The ISA has welcomed the European Council's adoption of a new regulation that increases the harmonisation of standards across the EU and introduces clearer and more consistent labelling requirements for spirits.
The association added that the new rules also strengthen the protection of geographic indications (GIs) against trademarks by granting seven additional years of protection and that they preserve more traditional production methods.
By requiring information to be provided on the origin of ingredients, the ISA anticipates that the new rules will help clamp down on fake GI spirits.
"An Important And Growing Indigenous Sector"
Head of the ISA Vincent McGovern stated, "Ireland’s spirits industry is an important and growing indigenous sector, with products that stand out on the global stage as a result of their heritage, quality and authenticity. 235 million bottles of Irish spirits were sold globally in 2018, with Irish whiskey and Irish cream liqueur being two of the top five EU spirits exports categories.

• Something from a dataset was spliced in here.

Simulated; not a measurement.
{"formula": "CaCo2Si2N", "space_group": "I4/mmm", "property": "optical response and colour of a metal", "method": {"name": "r²SCAN", "program": "dft", "known_error": "In our tests on 21 metals, its reflectance near 633 nm missed the measured one by 4 percentage points in the median, but by 19 to 28 in copper, TiN and AuAl₂, and in an earlier test by 38 in VN."}, "notes": ["The spectrum is that of independent particles, without local fields or spin–orbit coupling. The free electrons' damping isn't calculated, but taken as 0.1 eV. The transitions between bands are smeared by 0.1 eV, and their lifetimes, which would smooth peaks and dips, are left out.", "A reflectance is a flat surface's at normal incidence, and the colour is that of its mirror reflection in daylight. They and ε are means over polarisations. The film is free-standing and has that mean ε, and the sunlight is AM1.5G. The sphere is far smaller than the wavelength, and a value for a range is a mean over photon energy.", "These are the figures of the magnetic order that is given, and can change much with that order. The plasma energy and colour can be far off if the moments are false.", "The lowest plasmon is taken as the first energy at which ε₁ rises through zero with an ε₂ under 2, or under 5 if that zero is sharp. The strongest peak of energy loss can lie far higher. Over 8 eV ε₁ often grazes zero, so the plasmon can be many eV wide, and another zero could have counted. Its energy hasn't been tested against measurement."], "caution": "The crystal's structure or ground state is in some doubt; see the notes after the results.", "values": {"unscreened_plasma_energy_of_free_electrons_eV": 3.27, "least_unscreened_plasma_energy_over_polarisations_eV": 2.89, "polarisation_of_plasmon_and_onset": "across c", "lowest_plasmon_eV": 17.65, "interband_onset_eV": null, "reflectance_percent": {"450 nm": 37, "550 nm": 39, "633 nm": 40, "650 nm": 40}, "permittivity_at_633_nm": {"ε1": 5.3, "ε2": 12}, "interband_ε2": {"0.5 eV": 20, "0.75 eV": 15, "1 eV": 9.1, "1.25 eV": 8.7, "1.5 eV": 9.9, "2 eV": 12, "3 eV": 10, "5 eV": 4.4}, "colour_CIELAB": {"L*": 69, "a*": 0, "b*": 2, "C*": 2}, "sunlight_absorbed_by_an_opaque_piece_percent": 57, "daylight_through_a_10_nm_film_percent": 37, "width_of_hyperbolic_range_eV": 0.0, "absorption_of_a_small_sphere_in_water_um2_per_um3": {"400 to 700 nm": 17, "700 to 1350 nm": 8.6}, "mean_interband_ε2_from_800_to_2500_nm": 12}, "structure": {"cell": {"a": 3.711, "c": 11.766}, "sites": [["Ca", "2a", 0, 0, 0], ["Co", "4d", 0, 0.5, 0.25], ["Si", "4e", 0, 0, 0.3533], ["N", "2b", 0, 0, 0.5]], "relaxed_in": "r²SCAN", "starting_structure": "a calculated one, made by putting other elements into a structure from the Materials Project or the Crystallography Open Database and relaxing it with the learned potential PET-OMat"}, "ground_state": {"method": "r²SCAN", "program": "dft", "energy_above_hull_meV_per_atom": 61, "magnetic_order": "ferromagnetic", "kind_of_order_is_decided_in_this_method": false}, "notes_on_the_results": {"notes": ["The free electrons' plasma energy is 3.27 eV (3.4 across c and 2.9 along c). The plasmon is given for light polarised across c, where the crystal conducts best. That polarisation's ε₁ first rises through zero at 1.22 eV, but with an ε₂ of 11 that is too damped to count as a plasmon. The lowest zero that is sharp, or has little loss, is the plasmon at 17.65 eV.", "Up to 8 eV, the mean ε₂ of the transitions between bands has local peaks of 12 at 1.9 eV and 6.4 at 6.5 eV. For light polarised across c, the ε₂ of the transitions between bands is already over 1 at 0.3 eV, the lowest energy that is looked at, so no onset is given. A clear window, in which it stays under 1 just above the plasmon, is looked for only where the plasmon lies under 5 eV.", "At 633 nm, depending on the polarisation, it reflects 38% across c and 43% along c, a contrast of 5 points.", "Between 0.5 and 5 eV, a small sphere of it in water absorbs with its most prominent peak at 4.64 eV, where its cross-section for each volume is 57 μm² per μm³ and ε is 0.52 + 4.9i for the polarisation that absorbs most. The sphere's plasmon needs ε₁ near −3.5 and a small ε₂.", "From 3.42 eV to 3.95 eV, ε₁ is negative for one polarisation and positive for another, and that is the widest of several such stretches. But to count as hyperbolic it has to be larger in size than ε₂ in both, and no such range is 0.05 eV wide. Within that stretch it comes nearest at 3.72 eV, where ε is 2.8 + 5.7i across c and −2.4 + 8.2i along c.", "The remaining notes are on the crystal's structure and ground state.", "The magnetic order is undecided, since the lowest states are too close to rank with confidence. DFT often gives a metal weak moments that the real one lacks, so this one's may not be real."]}, "run_times": {"this_property": ["r²SCAN single point with independent-particle optics (6 atoms, 1,200 k-points, 300-point k-mesh for the optics, 71 bands, k·p interpolation between the k-points, spin-polarised): 81 s on 4 vCPUs (AMD EPYC)."]}}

"The ISA engaged in an intensive two-year lobbying campaign and, with the much-appreciated help of Irish and Northern Irish MEPs, was able to improve these rules opposing, for example, proposals that would have undermined Irish GIs, particularly the Irish cream GI. Thanks is also due to Commissioner Phil Hogan and his team, the minister for agriculture, food and the marine, Michael Creed TD, and his officials for their valuable assistance in this endeavour.
"With growth anticipated to continue, increased protection for our spirits industry is very important and these new EU rules really help. While benefitting Irish producers, the new rules will also be good for consumers, who will be better able to make informed choices, as there will be more uniform labelling requirements across the EU."